Text -
[Start of section]
To much consternation the test results revealed that the material characteristics, particularly the impact or fracture toughness, did not conform to the design-basis specification and, moreover, it arose from a small but nevertheless significant increase in the carbon content across a large zone of macrosegregation present throughout most of the thickness of the equivalent head shell – this is the so-called ‘carbon anomaly’.
In the macrosegregation zones of excess carbon the toughness or resistance of the steel to tearing and cracking is lowered, rendering forged components vulnerable to abrupt and catastrophic failure via rapid crack propagation and fast fracture – the fracture toughness is a particularly important material characteristic of the through-life components of the nuclear primary pressure circuit for which ‘break preclusion’ (ie no opportunity for catastrophic failure) is an absolute prerequisite of the design-basis and nuclear safety case. When applied to the already installed FA3 RPV, such was the seriousness and potential implications of these test results that ASN required AREVA to i) undertake a further test and analysis programme evaluating the risk and acceptability of the FA3 RPV for nuclear power service and ii) review quality assurance practices at the FA3 component manufactory, Le Creusot Forge.
i) AREVA’s Further Test and Analysis Programme of the Carbon Anomaly: The immediate implication of this non-conformity against the design-basis specification of the nuclear safety critical FA3 RPV is certain to stall the analysis and reporting of the test programme of i) until mid-2017, if not later, and quite possibly it will set back the ultimate delivery date for the FA3 NPP – if the non-compliance of the material properties of the FA3 RPV is unacceptable to ensure future, tolerably safe operation then its replacement in the virtually completed nuclear island containment at Flamanville NPP could result in several additional years of delay and involve many millions of Euros to effect remediation.
[End of section]
Task -
Using the text on the carbon anomaly in forged reactor components, explain in one or two sentences why forged components are vulnerable to abrupt and catastrophic failure in the macrosegregation zones of excess carbon.

The data -
[Start of section]
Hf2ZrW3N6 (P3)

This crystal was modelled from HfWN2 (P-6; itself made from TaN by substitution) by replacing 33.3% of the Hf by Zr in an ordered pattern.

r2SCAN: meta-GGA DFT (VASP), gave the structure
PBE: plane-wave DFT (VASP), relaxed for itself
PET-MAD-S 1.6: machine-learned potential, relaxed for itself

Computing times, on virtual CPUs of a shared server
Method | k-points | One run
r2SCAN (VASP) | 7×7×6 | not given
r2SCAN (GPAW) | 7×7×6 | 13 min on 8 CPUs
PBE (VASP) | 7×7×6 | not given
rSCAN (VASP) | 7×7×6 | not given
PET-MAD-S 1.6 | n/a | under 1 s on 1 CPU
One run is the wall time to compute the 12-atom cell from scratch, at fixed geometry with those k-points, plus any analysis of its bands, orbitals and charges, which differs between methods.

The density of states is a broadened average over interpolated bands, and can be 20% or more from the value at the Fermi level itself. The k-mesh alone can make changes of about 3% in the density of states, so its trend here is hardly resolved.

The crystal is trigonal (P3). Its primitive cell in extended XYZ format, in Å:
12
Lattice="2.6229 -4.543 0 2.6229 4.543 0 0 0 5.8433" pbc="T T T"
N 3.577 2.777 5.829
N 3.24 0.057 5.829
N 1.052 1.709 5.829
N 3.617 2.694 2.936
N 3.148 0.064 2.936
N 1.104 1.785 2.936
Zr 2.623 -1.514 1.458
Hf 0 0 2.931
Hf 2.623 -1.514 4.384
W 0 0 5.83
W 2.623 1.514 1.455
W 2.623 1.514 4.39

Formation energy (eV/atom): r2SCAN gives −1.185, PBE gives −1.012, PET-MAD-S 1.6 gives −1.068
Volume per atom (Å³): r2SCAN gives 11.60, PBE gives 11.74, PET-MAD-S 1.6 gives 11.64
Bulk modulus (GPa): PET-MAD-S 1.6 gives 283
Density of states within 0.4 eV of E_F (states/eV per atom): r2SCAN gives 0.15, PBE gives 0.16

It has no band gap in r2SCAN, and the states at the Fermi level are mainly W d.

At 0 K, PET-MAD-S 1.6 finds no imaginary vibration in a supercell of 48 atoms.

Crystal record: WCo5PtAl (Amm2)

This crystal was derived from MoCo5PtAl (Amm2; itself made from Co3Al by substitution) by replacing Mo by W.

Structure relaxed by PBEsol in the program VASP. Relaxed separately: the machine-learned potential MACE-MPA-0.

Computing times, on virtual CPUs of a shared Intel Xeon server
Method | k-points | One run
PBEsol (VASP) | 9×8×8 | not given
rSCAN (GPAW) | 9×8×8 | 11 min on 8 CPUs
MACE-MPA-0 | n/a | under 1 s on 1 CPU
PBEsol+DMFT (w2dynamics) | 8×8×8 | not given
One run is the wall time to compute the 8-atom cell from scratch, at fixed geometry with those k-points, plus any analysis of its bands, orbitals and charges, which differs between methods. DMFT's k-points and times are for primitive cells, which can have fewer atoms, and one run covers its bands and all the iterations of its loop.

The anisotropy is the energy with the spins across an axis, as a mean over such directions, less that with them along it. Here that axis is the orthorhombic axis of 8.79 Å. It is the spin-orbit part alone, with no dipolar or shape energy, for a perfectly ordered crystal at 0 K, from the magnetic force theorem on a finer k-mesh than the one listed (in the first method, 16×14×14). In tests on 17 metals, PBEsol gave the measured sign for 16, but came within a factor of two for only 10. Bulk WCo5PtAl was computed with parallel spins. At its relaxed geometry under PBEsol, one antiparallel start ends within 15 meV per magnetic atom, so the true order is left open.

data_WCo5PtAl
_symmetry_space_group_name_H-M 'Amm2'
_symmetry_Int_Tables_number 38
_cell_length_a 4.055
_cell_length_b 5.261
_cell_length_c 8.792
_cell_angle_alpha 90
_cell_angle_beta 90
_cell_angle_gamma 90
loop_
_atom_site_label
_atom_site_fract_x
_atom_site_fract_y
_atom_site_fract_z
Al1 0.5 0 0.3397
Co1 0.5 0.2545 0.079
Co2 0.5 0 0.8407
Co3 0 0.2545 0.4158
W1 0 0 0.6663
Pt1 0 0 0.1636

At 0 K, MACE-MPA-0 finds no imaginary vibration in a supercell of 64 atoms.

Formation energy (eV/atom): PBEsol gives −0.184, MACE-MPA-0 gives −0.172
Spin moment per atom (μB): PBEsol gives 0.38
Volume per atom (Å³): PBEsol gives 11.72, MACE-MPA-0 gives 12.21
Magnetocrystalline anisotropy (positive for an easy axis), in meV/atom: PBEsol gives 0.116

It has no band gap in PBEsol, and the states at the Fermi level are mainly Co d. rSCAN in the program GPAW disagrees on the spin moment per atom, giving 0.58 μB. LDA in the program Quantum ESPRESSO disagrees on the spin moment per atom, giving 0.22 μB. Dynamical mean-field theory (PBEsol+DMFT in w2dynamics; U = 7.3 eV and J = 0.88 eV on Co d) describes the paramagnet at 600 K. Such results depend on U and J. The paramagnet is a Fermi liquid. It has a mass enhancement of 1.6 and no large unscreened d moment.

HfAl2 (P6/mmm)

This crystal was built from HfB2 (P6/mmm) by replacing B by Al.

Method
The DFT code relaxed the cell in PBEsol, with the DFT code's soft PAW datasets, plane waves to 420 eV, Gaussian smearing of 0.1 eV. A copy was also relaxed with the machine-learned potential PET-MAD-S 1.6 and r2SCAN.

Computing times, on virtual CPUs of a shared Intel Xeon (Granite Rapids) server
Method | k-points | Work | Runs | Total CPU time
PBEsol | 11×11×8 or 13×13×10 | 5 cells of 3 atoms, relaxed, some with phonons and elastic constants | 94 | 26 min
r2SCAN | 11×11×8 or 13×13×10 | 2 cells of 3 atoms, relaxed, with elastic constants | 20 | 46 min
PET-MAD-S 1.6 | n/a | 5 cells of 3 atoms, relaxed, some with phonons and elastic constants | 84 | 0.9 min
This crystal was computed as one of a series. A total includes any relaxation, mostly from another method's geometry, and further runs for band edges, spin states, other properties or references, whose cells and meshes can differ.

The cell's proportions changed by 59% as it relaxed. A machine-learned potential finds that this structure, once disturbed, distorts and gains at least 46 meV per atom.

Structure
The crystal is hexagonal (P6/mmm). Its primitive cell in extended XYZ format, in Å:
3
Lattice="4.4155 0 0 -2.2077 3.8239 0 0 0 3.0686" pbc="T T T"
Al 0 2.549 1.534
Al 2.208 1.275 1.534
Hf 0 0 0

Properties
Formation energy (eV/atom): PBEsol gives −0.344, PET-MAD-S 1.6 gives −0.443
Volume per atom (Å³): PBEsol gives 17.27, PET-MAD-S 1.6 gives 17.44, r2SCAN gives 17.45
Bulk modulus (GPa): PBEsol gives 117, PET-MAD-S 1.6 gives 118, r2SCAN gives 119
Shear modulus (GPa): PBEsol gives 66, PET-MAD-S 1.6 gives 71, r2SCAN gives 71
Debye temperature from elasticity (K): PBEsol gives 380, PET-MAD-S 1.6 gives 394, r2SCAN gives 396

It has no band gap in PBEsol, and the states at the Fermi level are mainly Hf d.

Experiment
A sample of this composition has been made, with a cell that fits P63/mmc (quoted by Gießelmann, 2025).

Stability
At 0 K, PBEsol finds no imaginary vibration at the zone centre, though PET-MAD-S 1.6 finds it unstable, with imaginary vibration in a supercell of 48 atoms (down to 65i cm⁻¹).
[End of section]
[Start of section]
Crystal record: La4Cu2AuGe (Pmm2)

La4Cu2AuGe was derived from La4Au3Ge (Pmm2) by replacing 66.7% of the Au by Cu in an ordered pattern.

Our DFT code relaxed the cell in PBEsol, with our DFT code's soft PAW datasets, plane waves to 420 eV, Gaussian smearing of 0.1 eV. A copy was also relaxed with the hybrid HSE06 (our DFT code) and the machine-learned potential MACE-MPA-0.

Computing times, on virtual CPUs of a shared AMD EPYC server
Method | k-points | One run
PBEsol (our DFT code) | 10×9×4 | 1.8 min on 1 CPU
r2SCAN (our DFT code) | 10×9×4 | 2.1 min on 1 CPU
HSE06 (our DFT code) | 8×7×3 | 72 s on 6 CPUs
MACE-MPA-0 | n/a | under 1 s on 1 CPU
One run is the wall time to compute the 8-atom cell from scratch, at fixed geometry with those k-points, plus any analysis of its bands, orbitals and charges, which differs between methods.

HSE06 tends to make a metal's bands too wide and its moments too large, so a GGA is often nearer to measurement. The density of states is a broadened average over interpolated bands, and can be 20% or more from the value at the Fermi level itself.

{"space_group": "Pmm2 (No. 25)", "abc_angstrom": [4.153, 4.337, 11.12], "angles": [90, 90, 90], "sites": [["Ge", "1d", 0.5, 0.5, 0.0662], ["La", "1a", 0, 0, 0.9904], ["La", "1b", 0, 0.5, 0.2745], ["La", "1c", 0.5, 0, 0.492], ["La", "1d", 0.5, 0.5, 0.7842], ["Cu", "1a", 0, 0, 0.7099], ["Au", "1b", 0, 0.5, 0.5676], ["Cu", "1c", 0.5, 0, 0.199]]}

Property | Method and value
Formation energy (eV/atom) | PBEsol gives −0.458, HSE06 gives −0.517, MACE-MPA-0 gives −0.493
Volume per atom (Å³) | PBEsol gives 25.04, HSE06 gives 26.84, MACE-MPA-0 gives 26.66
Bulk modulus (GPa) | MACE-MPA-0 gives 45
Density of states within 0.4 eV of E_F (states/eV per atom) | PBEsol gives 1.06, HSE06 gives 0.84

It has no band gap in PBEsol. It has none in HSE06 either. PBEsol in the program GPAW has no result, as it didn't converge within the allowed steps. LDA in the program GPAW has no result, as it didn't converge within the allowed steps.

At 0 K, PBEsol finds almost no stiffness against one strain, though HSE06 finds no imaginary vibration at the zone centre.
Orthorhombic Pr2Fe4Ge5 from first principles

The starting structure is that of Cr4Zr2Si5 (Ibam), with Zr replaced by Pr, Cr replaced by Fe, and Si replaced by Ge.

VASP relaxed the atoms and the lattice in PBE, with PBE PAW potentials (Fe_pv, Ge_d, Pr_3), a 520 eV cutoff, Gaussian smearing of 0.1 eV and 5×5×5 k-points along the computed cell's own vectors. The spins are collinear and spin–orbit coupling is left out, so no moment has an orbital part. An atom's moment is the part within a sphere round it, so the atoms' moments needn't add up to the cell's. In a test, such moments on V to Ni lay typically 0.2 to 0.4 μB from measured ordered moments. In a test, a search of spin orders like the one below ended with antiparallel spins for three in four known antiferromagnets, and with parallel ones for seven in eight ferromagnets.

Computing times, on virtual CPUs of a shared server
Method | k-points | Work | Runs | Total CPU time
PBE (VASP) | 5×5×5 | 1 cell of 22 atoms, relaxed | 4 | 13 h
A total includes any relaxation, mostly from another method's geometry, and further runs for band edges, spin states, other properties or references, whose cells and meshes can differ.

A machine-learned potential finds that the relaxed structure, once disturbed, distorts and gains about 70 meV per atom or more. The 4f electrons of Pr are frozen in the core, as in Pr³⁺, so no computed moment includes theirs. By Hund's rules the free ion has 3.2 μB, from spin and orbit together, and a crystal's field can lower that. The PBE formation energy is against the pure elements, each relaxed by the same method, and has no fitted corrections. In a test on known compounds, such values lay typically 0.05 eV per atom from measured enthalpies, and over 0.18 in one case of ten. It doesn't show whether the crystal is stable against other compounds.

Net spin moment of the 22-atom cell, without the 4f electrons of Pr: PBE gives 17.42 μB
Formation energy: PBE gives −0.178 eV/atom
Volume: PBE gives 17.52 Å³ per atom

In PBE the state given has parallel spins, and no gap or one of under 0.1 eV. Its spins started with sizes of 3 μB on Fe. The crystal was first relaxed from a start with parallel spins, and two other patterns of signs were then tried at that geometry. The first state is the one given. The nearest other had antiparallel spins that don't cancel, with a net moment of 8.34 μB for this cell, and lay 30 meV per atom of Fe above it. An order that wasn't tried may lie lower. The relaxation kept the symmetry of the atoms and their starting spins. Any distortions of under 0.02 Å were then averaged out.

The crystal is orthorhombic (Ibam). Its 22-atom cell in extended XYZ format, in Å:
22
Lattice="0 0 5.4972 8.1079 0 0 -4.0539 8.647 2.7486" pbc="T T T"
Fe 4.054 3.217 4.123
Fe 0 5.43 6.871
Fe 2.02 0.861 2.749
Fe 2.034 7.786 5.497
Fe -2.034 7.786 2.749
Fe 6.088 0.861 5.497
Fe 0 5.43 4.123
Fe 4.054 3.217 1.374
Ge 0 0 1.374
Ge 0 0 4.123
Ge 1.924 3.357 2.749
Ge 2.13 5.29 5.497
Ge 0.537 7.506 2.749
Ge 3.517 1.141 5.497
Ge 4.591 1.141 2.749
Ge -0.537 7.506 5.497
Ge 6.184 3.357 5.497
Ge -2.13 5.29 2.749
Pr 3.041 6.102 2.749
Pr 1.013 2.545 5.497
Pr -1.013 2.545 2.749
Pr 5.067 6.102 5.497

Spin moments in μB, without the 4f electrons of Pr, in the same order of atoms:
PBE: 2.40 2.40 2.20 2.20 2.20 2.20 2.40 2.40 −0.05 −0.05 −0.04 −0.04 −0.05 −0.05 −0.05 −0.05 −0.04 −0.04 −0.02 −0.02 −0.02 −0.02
[End of section]
Your solution -
In these zones the toughness of the steel, or its resistance to tearing and cracking, is lowered. This leaves forged components vulnerable to abrupt and catastrophic failure via rapid crack propagation and fast fracture.